“I’m a _________, you’re a __________, he’s a __________”, in which the blanks are filled by three related terms that range from laudatory (I’m a) through derogatory (he’s a). There was recently a whole thread of these, and I automatically used the trope to reply to someone’s post on another thread.
On the series “Yes, Minister”, they were jokingly referred to as “irregular verbs” (well, that and the trope was set up to use verb phrases, rather than noun phrases).
Yes, that’s the way I’ve seen it used, as in “I give confidential briefings; you leak; he is being prosecuted under Section 2A of the Offical Secrets Act”.
I don’t think it has a name, so I’ll call it hierarchical conjugation.
I agree it completely fits in with the “Yes, Minister” thing, but I have a notion at the back of my mind that it could also have originated in “Punch” or “Private” Eye. And I think they just called it irregular verbs. Any other U.K. people seem to recall that? Little column towards the back of whichever magazine it was?
Ack, pardon me, this is turning into stream of thought stuff, but I NOW know that what I have in mind there was the same irregular verb game but done in Franglais, so they might have been ripping it off from “Yes Minister”. Hmmm.

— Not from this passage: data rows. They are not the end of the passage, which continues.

Mg2P2O7 (C2/m), (010)-oriented surface, from the bulk band edges | ML-HSE06 hybrid DFT | ionization energy 7.67 eV
KYGeS3 (P21/m), (001) surface, from the bulk band edges | ML-r2SCAN+rVV10 | ionization energy 3.91 eV
Al8GaS7F13 (P4/nmm), (001)-oriented surface, from the bulk band edges | ML-HSE06 hybrid DFT | ionization energy 8.02 eV
Mn3ZrO5 (P2_1), (101)-oriented surface, from the bulk band edges | ML-HSE06 hybrid DFT | ionization energy 5.24 eV
BeCoSbS2 (Pca2_1), (010)-oriented surface, from the bulk band edges | ML-r2SCAN+rVV10 | ionization energy 5.36 eV
Ba2GaO3 (Cmc2_1), (001)-oriented surface, from the bulk band edges | ML-HSE06 hybrid DFT | ionization energy 2.94 eV
Ge4Si5O18 (C2/c), (11-3)-oriented surface, from the bulk band edges | ML-HSE06 hybrid DFT | ionization energy 9.21 eV
Pb8Ti15TcO39N (Pm), (001)-oriented surface, from the bulk band edges | ML-HSE06 hybrid DFT | ionization energy 4.98 eV
Be3WN4 (P-43m), (331)-oriented surface, from the bulk band edges | ML-r2SCAN meta-GGA | ionization energy 6.35 eV
CsK2RbPt2C4 (P321), (0001)-oriented surface, from the bulk band edges | ML-r2SCAN meta-GGA | ionization energy 1.79 eV
Sr2CoUO6 (P-4), (110)-oriented surface, from the bulk band edges | ML-r2SCAN+U | ionization energy 4.40 eV
GdAmV2O8 (I-4m2), (110)-oriented surface, from the bulk band edges | ML-r2SCAN meta-GGA | ionization energy 6.36 eV
CuV2O6 (P-1), (101)-oriented surface, from the bulk band edges | ML-HSE06 hybrid DFT | ionization energy 8.75 eV
USiSe3 (R-3), (0001)-oriented surface, from the bulk band edges | ML-r2SCAN+rVV10 | ionization energy 5.47 eV
RbK2LiGe2Si2 (P-1), (-111) surface, from the bulk band edges | ML-r2SCAN meta-GGA | ionization energy 2.64 eV
HfCu2W2Br4O17 (Cmcm), (111)-oriented surface, from the bulk band edges | ML-HSE06 hybrid DFT | ionization energy 7.18 eV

Still, I’m going for the "appeared in magazine and was simply called “irregular verbs” idea.
(And here’s a problem, a bijou little problemette. You evil people have forced me just now to go and pick up my copy of “The Complete 'Yes Minister” and I might just feel a need to read through the whole thing. AND I even braved a tiny little spider to find it!)
Je suis voyageur. Vous etes touriste. Ils Watneysredbarrellent.
I am a traveller. You are a tourist. They are merely loud ignorant louts who are beneath both of us.